The Supreme Court has given three months to the Chandigarh administration and the ministry of home affairs (MHA) to decide on allowing conversion of commercial and industrial leasehold properties to freehold.
On August 29, the Supreme Court had summoned Union home secretary Ajay Kumar Bhalla in court on September 16 if a decision on the issue was not taken.
After Bhalla was summoned, UT administrator Banwarilal Purohit on September 6 had held a press conference, announcing that the decision lied in UT’s domain and will be arrived at soon.
Later, Purohit sent UT adviser Dharam Pal to Delhi to discuss the issue, but a consensus could not be arrived at and MHA opted for seeking exemption from personal appearance of the home secretary at the September 16 hearing.
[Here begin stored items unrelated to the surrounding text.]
Simulation summary

* N-for-O substitution in amorphous In-Zn oxide with 1 In to every 3 Zn, O site originally coordinated by two Zn (1.99, 2.02 Å) and two In (2.13, 2.30 Å), Fermi level at the CBM, relative to ½N2 and ½O2: r²SCAN (remark: a learned potential made the glass; not checked against measurements, and a related check on crystals missed; a single hole may be bound too weakly; one site in one model) formation energy in charge state 0 4.69 eV
* adsorbed MoCl2 on silicon-terminated MoSi2(10-11) (hexagonal polymorph): optB88-vdW//rev-vdW-DF2 (remark: the same calculation in rev-vdW-DF2 missed its lab check; a bond is so stretched that an adsorbate may be little more than its pieces; some starts fell apart, so it may be short-lived) formation energy with Mo(s), HCl(g) and H2(g) as reference states -2.12 eV
* MoH2(EtCp) adsorbed on Mo(110): optB88-vdW//rev-vdW-DF2 (remark: the same calculation in rev-vdW-DF2 missed its lab check) formation energy with Mo(s), CH4(g) and H2(g) as reference states 4.28 eV
* O adatom on Ru(10-15) precovered with 8.9 O atoms per nm², A = 1.35 nm²: r²SCAN+rVV10//rev-vdW-DF2 (remark: the same calculation in rev-vdW-DF2 missed its lab check on clean surfaces; the layer rearranges into a higher form than its reference, and a lower one may exist; the search may have missed a lower arrangement of the layer) ΔE_f [H2O(g)/H2(g) reference] 0.53 eV, change in adsorption energy relative to the clean surface (positive = weaker binding) 1.36 eV
* N-for-O substitution in amorphous In-Zn oxide with 2 In to every 1 Zn, where the host O had bonds of 1.90 Å to Zn and 2.05 and 2.08 Å to In, Fermi level at the bottom of the conduction band, with respect to 1/2 N2 and 1/2 O2: HSE06 (remark: a learned potential made the glass; not checked against measurements, and a related check on crystals missed; one site in one model; includes a lasting rearrangement of the glass) formation energy in charge state -1 3.87 eV
* BH2 on F-precovered Ir(111) (7.8 F/nm²), A = 1.03 nm²: rev-vdW-DF2 (remark: this method missed its lab check on clean surfaces) ΔE_f [BH3(g)/H2(g) reference] -2.27 eV, change in adsorption energy relative to the clean surface (positive = weaker binding) 0.01 eV
* Cl at an interstitial site in amorphous In-Zn oxide (In:Zn = 1:1 at. ratio), site that at charge -1 holds Cl as chloride bridging one In cation at 2.41 Å and two Zn cations at 2.61 and 2.80 Å, Fermi energy at the conduction band bottom, half of one Cl2 molecule as reference: HSE06 (remark: a learned potential made the glass; not checked against measurements; one site in one model) formation energy in charge state -1 -0.85 eV
* CH3N(CH2)CH2(ads) on Cu(111): RPBE//rev-vdW-DF2 (remark: the same calculation in rev-vdW-DF2 missed its lab check) E_form (ref. CH4(g), NH3(g), H2(g)) 5.04 eV
* SiFCH3 adsorbed on Ni/Si-terminated NiSi(111): r²SCAN+rVV10//rev-vdW-DF2 (remark: the same calculation in rev-vdW-DF2 missed its lab check) reaction energy of formation from gaseous CH4, SiH4, HF and H2 -1.94 eV
* an O vacancy near the interface of amorphous Al2O3 on amorphous InGa3Zn2O8, 6.3 Å into the amorphous InGa3Zn2O8 from interface 1, at a site bonded to 1 Ga + 2 In + 1 Zn, Fermi level at the VBM of amorphous InGa3Zn2O8, against O2 molecules: HSE06 (remark: one site in one model; not checked against measurements) defect formation energy in charge state 0 3.30 eV
* CH3C(CH)O on Si-terminated CoSi2(111): optB88-vdW//rev-vdW-DF2 (remark: the same calculation in rev-vdW-DF2 missed its lab check) E_form (ref. CH4(g), H2O(g), H2(g)) 2.16 eV
* Rh(acac)2 adsorbed on Rh(211), acac: acetylacetonate: RPBE//rev-vdW-DF2 (remark: the same calculation in rev-vdW-DF2 missed its lab check) formation energy taking Rh(s), CH4(g), H2O(g) and H2(g) as the reference states 12.62 eV
* O vacancy near the interface of HfO2 on SiO2 on Si(110), 4.8 Å into the amorphous HfO2 from interface 2, the first interface of SiO2 with HfO2, at a site bonded to 3 Hf, Fermi level at the VBM of Si, against O2 molecules: r²SCAN (remark: one site in one model; not converged with the cell's size; a lower structure may be missing; not checked against measurements) defect formation energy in charge state +2 4.87 eV
* Cl-for-O substitution in amorphous In-Zn oxide with 1 In to every 5 Zn, site: O, original neighbors: Zn 1.96 Å, Zn 1.98 Å, Zn 2.00 Å, In 2.23 Å, Fermi level: CBM, reference states: ½Cl2 and ½O2: HISS (remark: a learned potential made the glass; not checked against measurements; one site in one model) formation energy in charge state +1 1.75 eV
* atomic H adsorbed on Si-terminated C54-TiSi2(111) precovered with 8.8 Br per nm², A = 1.36 nm²: rev-vdW-DF2 (remark: this method missed its lab check on clean surfaces; the surface itself rearranges; the layer has a lower arrangement that the search missed; the search may have missed a lower arrangement of the layer; may include a further rebuilding of the surface; the layer is metastable) E_form (ref. H2(g)) -0.39 eV, change in adsorption energy relative to the clean surface (positive = weaker binding) -0.13 eV
* molecular N2 interstitial defect in amorphous GaZnO (Ga/Zn = 1/5), mean of sites neighboring voids, ε_F at the CBM, chemical potential set by N2 gas: DD-PBE0 (remark: a learned potential made the glass; not checked against measurements; without dispersion) formation energy in charge state 0 1.09 eV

“This being a major policy decision, the matter is being considered by MHA as per the established legal procedure and consultation with all stakeholders concerned,” the MHA said in court, seeking three more months to examine the matter, which was eventually allowed.
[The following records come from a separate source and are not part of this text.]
Calculated properties

HSE06@PBE gives ZrGeSi$_{2}$O$_{8}$ [Imm2] a calculated smallest direct gap of 4.653 eV.

PET-OMat-S (machine-learned potential) predicts that Ba$_{2}$ZrSnO$_{6}$ [Fm$\bar{3}$m] (under 2 GPa) has a volume of 14.7 Å³/atom.

rev-vdW-DF2 predicts that HfTaB2 [P4/mmm] has a calculated band gap of 0.00 eV.

PET-OMAD-S (machine-learned potential) gives ordered InP$_{0.5}$Sb$_{0.5}$ [R3m] a volume of 29.8 Å³/atom.

DFT-PBEsol predicts that TaWAl [P-6m2] (remark: doubtful: the cell is unstable against strain in DFT) has an elastic constant C11 of 361.4 GPa, an elastic constant C12 of 176.1 GPa, an elastic constant C13 of 52.31 GPa, an elastic constant C33 of 446.0 GPa and an elastic constant C44 of -62.38 GPa.

SevenNet-0+D3(BJ) (machine-learned potential) gives ordered MoS$_{0.5}$Se$_{1.5}$ [P3m1] ((0001)-plane biaxial strain: -1.5%) an energy relative to the unstrained cell of 6.267 meV/atom and a mean in-plane stress, positive in tension of -3.515 GPa.

DFT (LDA) gives Sr$_{2}$In$_{2}$AlPb [P3m1] (uniaxial strain ε = +3.6% along [1$\bar{1}$00]) a density of states within about 0.2 eV of the Fermi level of 0.450 states/eV per atom, an energy relative to the unstrained cell of 4.489 meV/atom and a uniaxial stress, positive in tension of 0.894 GPa.

MACE-MPA-0 (machine-learned potential) gives Sr$_{2}$TiSnO$_{6}$ [Fm$\bar{3}$m] an energy of formation of -2.82 eV/atom.

DFT-PBE predicts that B1 ZnO ((001)-plane biaxial strain: +0.5%) has a calculated band gap of 0.86 eV. As measured, unstrained ZnO (phase not stated) has a band gap of 3.37 eV (bulk literature value).

DFT-PBE predicts that K2BiNbS6 [P4/m] (at 6 GPa) has a volume of 22.3 Å³/atom.

MACE-MPA-0 (machine-learned potential) gives ordered MgS$_{0.5}$Se$_{0.5}$ [R$\bar{3}$m] a bulk modulus of 69 GPa.

DFT-PBEsol predicts that calcite-type FeCO$_{3}$ (ferromagnetic) has a volume of 9.4 Å³/atom. When FeCO3 (R-3c) is measured, the volume is 9.75 Å³/atom (diffraction).

PBE+D4 predicts that cinnabar-type HgTe has a volume of 30.3 Å³/atom. Measurements on HgTe (F-43m) find a volume of 33.50 Å³/atom (diffraction).

DFT-PBE gives MgCd$_{2}$Zn$_{3}$O$_{6}$ [P3m1] (under biaxial strain of +2% in the (0001) plane, other dimensions fixed) a mean electron mass of 0.13 m_e.

DFT-r2SCAN gives ZrNbTi2Si4 [Pmmm] (at 2.5 GPa) a density of states within about 0.2 eV of the Fermi level of 0.501 states/eV per atom.

PET-OMat-S (machine-learned potential) predicts that CuPt-ordered GaP$_{0.5}$As$_{0.5}$ (lattice parameters set to Al$_{2}$PAs values) has a bulk modulus of 68 GPa.

HSEsol predicts that a 2D sheet of InSbSeTe$_{2}$ (in-plane ε$_{xx}$ = ε$_{yy}$ = -0.5%) (remark: doubtful) has an electron affinity of 4.81 eV.

DFT (LDA) gives Hf$_{5}$NbN$_{6}$ [P$\bar{3}$m1] ((0001)-plane biaxial strain: -0.5%) a volume of 11.0 Å³/atom.

GFN1-xTB (tight binding) predicts that Al5NP4 [Imm2] (-0.8% uniaxial strain along [010]) has a volume of 19.5 Å³/atom.

DFT-PBEsol gives TaTiW5Mo [R3m] a density of states within about 0.2 eV of the Fermi level of 0.550 states/eV per atom.

DFT-PBEsol predicts that Pb$_{3}$SnS$_{4}$ [Cmmm] has a density of 7.160 g/cm³, a mean distance to the nearest neighbour of 2.913 Å, a lattice constant a of 8.295 Å, a lattice constant b of 11.72 Å, a lattice constant c of 4.144 Å and a mean distance from the S site to its 6 nearest neighbours of 2.931 Å.

DFT-PBE predicts that niningerite (MgS) ((001)-plane biaxial strain: +1.5%) has a lowest optical phonon at the zone centre (negative if imaginary) of 190.6 cm⁻¹, a mean electronic relative permittivity of 5.379, a long-wavelength refractive index (mean over directions) of 2.319 and a birefringence (extraordinary less ordinary index) of -0.013. In experiments on unstrained MgS (Fm-3m), the refractive index is 2.271 (at 589 nm, 298 K). In experiments on unstrained MgS (rock-salt, Fm-3m), the electronic permittivity is 5.11.

DFT-r2SCAN gives MnTe [Cmcm] (+4.5% biaxial strain in the (001) plane) (remark: doubtful: it relaxed to a cell whose proportions differ from the given one's by over 8%) a net moment of 0.00 μB/atom.

DFT-PBEsol predicts that RuWO$_{5}$ [Amm2] ((100)-plane biaxial strain: -1.5%) has a volume of 12.4 Å³/atom.

DFT-PBE predicts that hexagonal diamond Si ((10$\bar{1}$0)-plane biaxial strain: +1%) (remark: without LO-TO splitting) has a top optical phonon of 493 cm-1. In experiments on unstrained Si (4-layer polytype, P63/mmc), the highest zone-centre phonon is 516 cm⁻¹ (powder, Raman at room temperature).

DFT-PBEsol gives ordered Mg$_{0.5}$Zn$_{0.5}$Te [R3m] a density of 4.675 g/cm³, a mean distance to the nearest neighbour of 2.671 Å, a lattice constant a of 4.407 Å, a lattice constant c of 21.85 Å and a mean distance from the Te site to its 4 nearest neighbours of 2.711 Å.

GFN1-xTB (tight binding) predicts that Al8As7Sb [Pm] (+1.2% uniaxial strain along [010]) has a volume of 22.2 Å³/atom.

DFT-PBEsol predicts that Ga$_{5}$AlAs$_{6}$ [P31m] has a density of 5.023 g/cm³, a mean distance to the nearest neighbour of 2.450 Å, a lattice constant a of 6.918 Å, a lattice constant c of 6.583 Å and a mean distance from the As site to its 4 nearest neighbours of 2.453 Å.

MEAM (force field) gives MnFeCo$_{2}$ [Cmm2] (remark: without LO-TO splitting) a top optical phonon of 297 cm-1.

rVV10 gives α-GeS a volume of 22.2 Å³/atom. Measurements on it find a volume of 20.54 Å³/atom (diffraction).

MACE-MPA-0 (machine-learned potential) gives rock-salt InN [Fm-3m] (-0.75% biaxial strain in the (001) plane) an energy relative to the unstrained cell of 1.348 meV/atom and a mean in-plane stress, positive in tension of -2.281 GPa.

DFT-PBE gives Ca$_{2}$ZrSnO$_{6}$ [P4/mmm] a lowest optical phonon at the zone centre (negative if imaginary) of -138.5 cm⁻¹.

Chandigarh has 6,621 commercial and 1,451 industrial plots on leasehold, which allows occupation for a limited period, mostly 99 years, with government agencies holding the ownership rights. Apart from legal complications, the allottees struggle with their sale and purchase, and raising a mortgage when needed, issues normally not associated with freehold properties where the allottee is the real owner.
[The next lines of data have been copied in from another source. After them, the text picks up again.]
DFT results

PBEsol predicts that Ho2NiPd2Sb2 (P-4m2, tetragonal) has a heat of formation of -0.88 eV/atom.
r²SCAN predicts that BaSnI (R-3m, rhombohedral) has a V/N of 44.0 Å³/atom.
r²SCAN predicts that MgCu2-type ZrFe2 has a heat of formation of -0.20 eV/atom. In experiments on ZrFe2 (Fd-3m), the formation enthalpy is -75 kJ/mol (298.15 K, value recommended from a review of earlier thermodynamic measurements).
Our DFT code (r2SCAN) gives C impurity in strained Si(001) under Br (ε = −1.5%, Δμ_Br = −0.48 eV) an E_surf of 0.840 J/m^2, a clearing chemical potential of -1.05 eV, an average surface stress τ_avg of 0.00138 N/m, a distance to the nearest phase transition of 0.55 eV and a segregation energy ΔE_seg of -0.260 eV.
r²SCAN predicts that the (1 1 0) CaRu2B2 surface (Fddd, orthorhombic) has an E_vac − E_F of 4.33 eV.
HSE06 predicts that HgZn2F6 (Pnma, orthorhombic) has a calculated E_g (direct) of 4.30 eV.
r2SCAN, averaged at 300 K gives Ca2CdBr6 (R-3, rhombohedral) a ⟨m_h*⟩ of 1.74 m_0.
HSE06+D3 predicts that Zn2ZrTiN4 (Pm, monoclinic) has a calculated band gap of 2.59 eV.
Our DFT code (PBEsol) gives In2O3: In2O3 with 4 O added, in charge state −2, structure 81c8f2 an energy relative to the starting structure of -0.13 eV.
r²SCAN gives K2CdGeO4 (I-4, tetragonal) a V/N of 16.6 Å³/atom.
DD-r2SCANH gives CaO a smallest vertical gap relative to the band gap E_g, both from DD-r2SCANH of 0.43 eV.
r2SCAN+rVV10 predicts that the (1 0 0) MgSiI4 surface (P2/c, monoclinic) has an ionisation potential from a semi-local functional of 5.51 eV and an E_vac − E_CBM (semilocal DFT) of 3.12 eV.
r2SCAN+rVV10 gives AcBO3 (P2_1/m, monoclinic) a calculated band gap of 5.00 eV.
r2SCAN+rVV10 predicts that RbCuCl2 (I4/mcm, tetragonal) has a density of 3.32 g cm⁻³ and an E_coh of 3.35 eV/atom.
VASP (PBE, rigid bands) gives CH3|Si4|CH3 at +1% strain with 19×10¹² electrons per cm² a band gap change due to the Stark effect of -36 meV, an applied gate voltage of 3.13 V and a capacitance-equivalent oxide thickness of 1.73 nm.
PBE predicts that CsLiIr4Si4 (P4/mmm) has a density of 8.34 g cm⁻³, an E_hull (compound itself excluded from the hull) of 15 meV/atom, an E_coh of 5.57 eV/atom and a DOS at E_F of 0.17 per eV per atom.
r²SCAN gives the (0 0 1) Zr2Ni surface (I4/mmm, tetragonal) (without spin polarization) an E_vac − E_F of 4.12 eV.
HSE06+D3 predicts that Nb2(TeO6)(SeO3)2 (P-1, triclinic) (without spin polarization) has a calculated band gap of 4.27 eV.
PBE predicts that LiPt2Al (Fm-3m) has a V/N of 13.6 Å³/atom.
HSE06 gives TlBO3 (P6322) a calculated E_g (direct) of 3.00 eV.
r2SCAN+rVV10 predicts that KF (Fm-3m) has a heat of formation of -2.97 eV/atom. Experiment gives it a formation enthalpy of -568.7 kJ/mol (298 K, thermochemical table).
r2SCAN+rVV10 predicts that Tl2CuAlCl6 (R3, rhombohedral) has a magnetization M of 0.00 μ_B/atom.
r²SCAN gives Ti4N5 (C2/m, monoclinic) a DOS at E_F of 0.21 per eV per atom.
r²SCAN predicts that U3Si2 (P4/mbm) has a calculated band gap of 0.00 eV. As measured, it has a band gap of 0 eV (β, D5a, metallic, no gap).
PBEsol predicts that AcAlSi (P-6m2) has a V/N of 24.3 Å³/atom.
LDA predicts that Pb3Cl2F4 (I4/mmm) has a calculated E_g (direct) of 3.67 eV.
r²SCAN predicts that Li7AlTa2O10 (P-1, triclinic) has an electron self-trapping energy of 1.12 eV, an energy of the self-trapped electron level below the conduction band edge of 2.61 eV and a Ta-site electron polaron level below the conduction band edge of 2.61 eV.
r²SCAN gives BiMg2VO6 (Cmcm, orthorhombic) a magnetization M of 0.00 μ_B/atom.
HSE06 defect energies in mass action gives aluminum-doped 4H-SiC with a doping concentration of 10^20.5 cm⁻³, grown at 2200 °C, an anion share of 1 and a hydrogen pressure of 10^−0.5 bar (remark: hydrogen from H2 or its compound with the anion, whichever gives it the lower chemical potential) a log₁₀(p/cm⁻³) of 19.75 and a supersaturation of the dopant of 0.206 eV.
r2SCAN+rVV10 predicts that PtPbBi (F-43m, cubic) has a heat of formation of -0.17 eV/atom.
r2SCAN+rVV10 gives RbLi2Sb (Fm-3m, cubic) a V/N of 25.0 Å³/atom.
RPBE predicts that the (10-17) Hf3Mo2C4 surface (R-3m, rhombohedral) has a DFT (RPBE) adsorption energy for H* of -0.67 eV.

Earlier in July, the UT had put the onus on the Centre for delay in reaching a decision on the issue. The UT had first sent the conversion proposal to the MHA in April 2021 on the pattern of the residential policy of 1996. Subsequently, it even sent four reminders to MHA, but a decision was still pending, UT had told the court.
In September last year, the apex court had directed the administration to constitute a committee to review and streamline the processes of sanction of mutation, grant of occupancy certificate, no-objection certificate and other citizen-centric requirements, including calculation of unearned profit under the 1973 or 2007 rules.
The dispute before the SC was taken up by the Estate Office against a consumer court order in which it was penalised on the complaint of a city resident on an issue related to allowing conversion of leasehold property to freehold.
The court had ordered that the committee would submit its report to the administrator and the UT administration. In compliance with the order, the administrator constituted the committee on October 5, 2021.
The committee had made the first set of recommendations in February and submitted the second set of suggestions recently in July. Several amendments in property-related matters have been made since the first set of recommendations, and UT has submitted four action-taken reports in March, April, May and July before SC, while putting the onus on the Centre for delay in resolving some key issues.